You should show love to everyone who crosses your path, but be careful with whom you show care to. I’m not saying not to care at all. Just minimize it when it comes to strangers and those you are not well acquainted with. People will take your kindness for granted and bruise your heart with their selfish motives.

My Experience

At one time, I was an easy target to get over on. All you had to do was feed me a sad story, and I would figure out a way to help. I wasn’t a random selection. People sense when you are benevolent, especially when you showcase your noble character consistently. You may not seem likely to say no, and if this is so, then you must learn to.

I once received a direct message out of the blue from a former colleague. We were never friends, other than on social media, but we supported each other. She sold clothes. I sold books. The exchange was friendly and much appreciated on each end. I even went the extra mile and shared her new releases on social media often because I was inspired by her hustle. So when things started to get rough around the edges, I guess she figured I wouldn’t mind helping her out.

She pitched me this sad story about being stranded on the side of the road because of a mechanical breakdown. She claimed she had rolled over something and needed to pay for a part. She caught me at a busy time at work, so I didn’t get the full details and let the whole story digest. Otherwise, I would have asked, “Don’t you need the car towed to get the part installed?”

I didn’t bother about the details because I thought I was helping out a “seemingly” good person. She would always post her charity work and other acts of benevolence. Besides, the transaction was supposed to be a loan, not a grant. She had also claimed that she only needed my funds because hers was not accessible for some reason. Therefore, I was supposed to be getting my money back that same day. Needless to say, that never happened.

Long story short, she led me on for about a month before I realized she was never going to pay me back. She played so many games and told so many lies until I was convinced that she was a certified con artist and lunatic. By that time, I was so furious, my last text message to her was sharp enough to cut through steel. One of my friends, who was well acquainted with the perpetrator, said I went too hard because she was not mentally stable. However, she was stable and functional enough to plot and scheme. Therefore, I was unapologetic, especially after learning that she had asked several others for the same amount, using the same excuse. She had the board game mapped out. I was only one of her players.

We must stop playing the mental card every time someone commits a crime. Some people are mentally ill, whereas some are cunning, treacherous, or pure evil. Either way, no one is exempt from punishment.

Please understand that I am very aware and sensitive to mental health issues, for I have family members suffering with mental illness. I recently lost a brother-in-law who suffered with bipolar disorder and paranoia. But there is a significant difference between a con artist and one who’s bipolar, paranoid, or schizophrenic.

Their Problem is Not Your Problem

Help whomever you can whenever you can, but do not make his or her problem your problem. It’s not selfishness. It’s called protecting your peace. You cannot help everyone. You cannot save everyone. It’s not even your duty to do so because you are not God. Saying no is a way of practicing self-care, not selfishness. Even spiritual leaders turn down some assignments. Your inability or unwillingness to help someone will not reduce your character or shorten your blessings. God knows your heart.

Nevertheless, if you watch someone fall or suffer when you could have been a blessing, your heart has become contaminated. Use your gift of discernment when helping others, but don’t ever ignore your call of duty. Obedience has no limits.

* Assignment
Going by the text about kindness and being taken advantage of, what did the former colleague sell? Please answer in a few words.

* Data provided

Relaxed structures: Fm-3m KBr(100) on Immm K2PtS2(001)

5 cells of KBr(100) on 4 of K2PtS2(001), with [031] along [210]; the film is strained by −1.3% and −3.6% in the plane and +0.5% along its normal. The learned potential PET-MAD placed the film on the substrate, for up to three pairs of terminations. DFT then relaxed up to 6 Å on each side of the interface, with the rest of the substrate held and the rest of the film rigid, and the same atoms of each slab alone.

The interface (30 Br, 70 K, 20 Pt and 40 S atoms), relaxed in r2SCAN+rVV10:
160
Lattice="7.2203 7.0572 0 -7.2203 7.0572 0 0 0 56" pbc="T T F"
K -1.803 3.534 7.481
K 1.807 3.534 7.481
K -1.803 10.591 7.481
K 1.807 10.591 7.481
S -0.004 1.531 9.005
S -3.614 5.529 9.008
S -0.004 5.529 9.008
S 3.606 5.529 9.008
Pt -5.419 7.059 8.999
Pt -1.809 7.059 8.999
Pt 1.801 7.059 8.999
Pt 5.411 7.059 8.999
S -3.614 8.588 9.005
S -0.004 8.588 9.005
S 3.606 8.588 9.005
S -0.004 12.586 9.008
K -1.811 3.529 10.893
K 1.799 3.529 10.893
K -1.811 10.586 10.893
K 1.799 10.586 10.893
K 0.001 0 11.888
K -3.609 7.057 11.888
K 0.001 7.057 11.888
K 3.611 7.057 11.888
S -1.805 1.993 13.709
S 1.805 1.993 13.709
Pt -3.61 3.529 13.709
Pt 0 3.529 13.709
Pt 3.61 3.529 13.709
S -1.805 5.064 13.709
S 1.805 5.064 13.709
S -1.805 9.05 13.709
S 1.805 9.05 13.709
Pt 0 10.586 13.709
S -1.805 12.121 13.709
S 1.805 12.121 13.709
K 0 0 15.499
K -3.61 7.057 15.499
K 0 7.057 15.499
K 3.61 7.057 15.499
K -1.805 3.529 16.571
K 1.805 3.529 16.571
K -1.805 10.586 16.571
K 1.805 10.586 16.571
S 0 1.536 18.362
S -3.61 5.522 18.362
S 0 5.522 18.362
S 3.61 5.522 18.362
Pt -5.415 7.057 18.362
Pt -1.805 7.057 18.362
Pt 1.805 7.057 18.362
Pt 5.415 7.057 18.362
S -3.61 8.593 18.362
S 0 8.593 18.362
S 3.61 8.593 18.362
S 0 12.579 18.362
K -1.805 3.529 20.153
K 1.805 3.529 20.153
K -1.805 10.586 20.153
K 1.805 10.586 20.153
K 0 0 21.225
K -3.61 7.057 21.225
K 0 7.057 21.225
K 3.61 7.057 21.225
S -1.805 1.993 23.016
S 1.805 1.993 23.016
Pt -3.61 3.529 23.016
Pt 0 3.529 23.016
Pt 3.61 3.529 23.016
S -1.805 5.064 23.016
S 1.805 5.064 23.016
S -1.805 9.05 23.016
S 1.805 9.05 23.016
Pt 0 10.586 23.016
S -1.805 12.121 23.016
S 1.805 12.121 23.016
K -7.21 7.059 24.837
K -3.611 7.054 24.839
K 3.613 7.052 24.803
K -0.007 7.048 24.857
K -1.797 3.544 25.839
K -1.801 10.586 25.819
K 1.804 10.596 25.832
K 1.801 3.521 25.851
S 3.614 8.586 27.611
S -0.025 1.53 27.689
S -3.621 5.535 27.703
S 3.605 5.514 27.668
Pt -1.798 7.043 27.74
Pt 5.408 7.05 27.673
Pt -5.421 7.062 27.715
Pt 1.82 7.05 27.689
S -3.6 8.569 27.68
S 0.011 8.575 27.724
S -0.003 12.588 27.728
S 0.023 5.517 27.796
K -1.817 10.556 29.149
K -1.867 3.595 29.244
K 1.823 10.582 29.233
K 1.813 3.378 29.284
K 1.011 7.455 30.787
K 5.565 6.699 30.894
Br 3.929 9.41 31.865
Br -0.205 10.641 31.891
Br 2.761 4.924 31.955
Br -6.062 8.046 31.992
Br -1.713 6.322 32.066
K -4.673 5.251 32.189
K -3.059 9.125 32.265
K -0.264 3.659 32.495
K 2.657 5.097 35.298
Br 5.533 6.444 35.301
Br 1.144 7.856 35.343
K 4.009 9.208 35.257
K -0.263 10.678 35.28
Br -4.578 5.043 35.376
K -1.686 6.464 35.389
K -6.081 7.842 35.364
Br -3.187 9.269 35.414
Br -0.278 3.619 35.532
K -0.274 3.621 38.652
K -4.606 5.032 38.652
Br 2.614 5.032 38.652
Br -1.718 6.444 38.652
K 5.502 6.444 38.652
Br -6.05 7.855 38.652
K 1.17 7.855 38.652
K -3.162 9.267 38.652
Br 4.058 9.267 38.652
Br -0.274 10.678 38.652
Br -0.274 3.621 41.943
Br -4.606 5.032 41.943
K 2.614 5.032 41.943
K -1.718 6.444 41.943
Br 5.502 6.444 41.943
K -6.05 7.855 41.943
Br 1.17 7.855 41.943
Br -3.162 9.267 41.943
K 4.058 9.267 41.943
K -0.274 10.678 41.943
K -0.265 3.628 45.234
K -4.597 5.039 45.234
Br 2.621 5.041 45.224
Br -1.711 6.452 45.224
K 5.511 6.451 45.234
Br -6.043 7.863 45.224
K 1.179 7.862 45.234
K -3.153 9.274 45.234
Br 4.065 9.275 45.224
Br -0.267 10.686 45.224
Br -0.273 3.63 48.526
Br -4.605 5.042 48.526
K 2.616 5.039 48.499
K -1.716 6.45 48.499
Br 5.504 6.453 48.526
K -6.048 7.862 48.499
Br 1.171 7.864 48.526
Br -3.161 9.276 48.526
K 4.06 9.273 48.499
K -0.272 10.684 48.499

The strained slab of Fm-3m KBr(100) alone (30 Br and 30 K atoms), relaxed in r2SCAN+rVV10:
60
Lattice="7.2203 7.0572 0 -7.2203 7.0572 0 0 0 30.24" pbc="T T F"
K -0.282 3.632 6.907
K -4.612 5.043 6.921
Br 2.609 5.042 6.893
Br -1.718 6.451 6.897
K 5.497 6.451 6.922
Br -6.056 7.866 6.895
K 1.169 7.863 6.928
K -3.167 9.271 6.928
Br 4.053 9.277 6.89
Br -0.28 10.686 6.894
Br -0.274 3.611 10.19
Br -4.605 5.027 10.195
K 2.611 5.023 10.183
K -1.716 6.436 10.186
Br 5.5 6.435 10.196
K -6.05 7.847 10.187
Br 1.169 7.848 10.199
Br -3.162 9.261 10.202
K 4.06 9.26 10.185
K -0.271 10.673 10.183
K -0.277 3.61 13.477
K -4.609 5.021 13.477
Br 2.611 5.021 13.477
Br -1.721 6.433 13.477
K 5.499 6.433 13.477
Br -6.053 7.844 13.477
K 1.167 7.844 13.477
K -3.165 9.256 13.477
Br 4.055 9.256 13.477
Br -0.277 10.667 13.477
Br -0.277 3.61 16.767
Br -4.609 5.021 16.767
K 2.611 5.021 16.767
K -1.721 6.433 16.767
Br 5.499 6.433 16.767
K -6.053 7.844 16.767
Br 1.167 7.844 16.767
Br -3.165 9.256 16.767
K 4.055 9.256 16.767
K -0.277 10.667 16.767
Br 2.618 5.03 20.048
Br -1.714 6.441 20.048
Br -6.046 7.852 20.048
Br 4.062 9.264 20.048
Br -0.27 10.675 20.048
K -0.268 3.617 20.058
K -4.6 5.029 20.058
K 5.508 6.44 20.058
K 1.176 7.851 20.058
K -3.156 9.263 20.058
K 2.613 5.028 23.323
K -1.719 6.439 23.323
K -6.051 7.851 23.323
K 4.057 9.262 23.323
K -0.275 10.674 23.323
Br -0.276 3.619 23.35
Br -4.608 5.031 23.35
Br 5.5 6.442 23.35
Br 1.168 7.853 23.35
Br -3.164 9.265 23.35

* Response to this exercise
Clothes.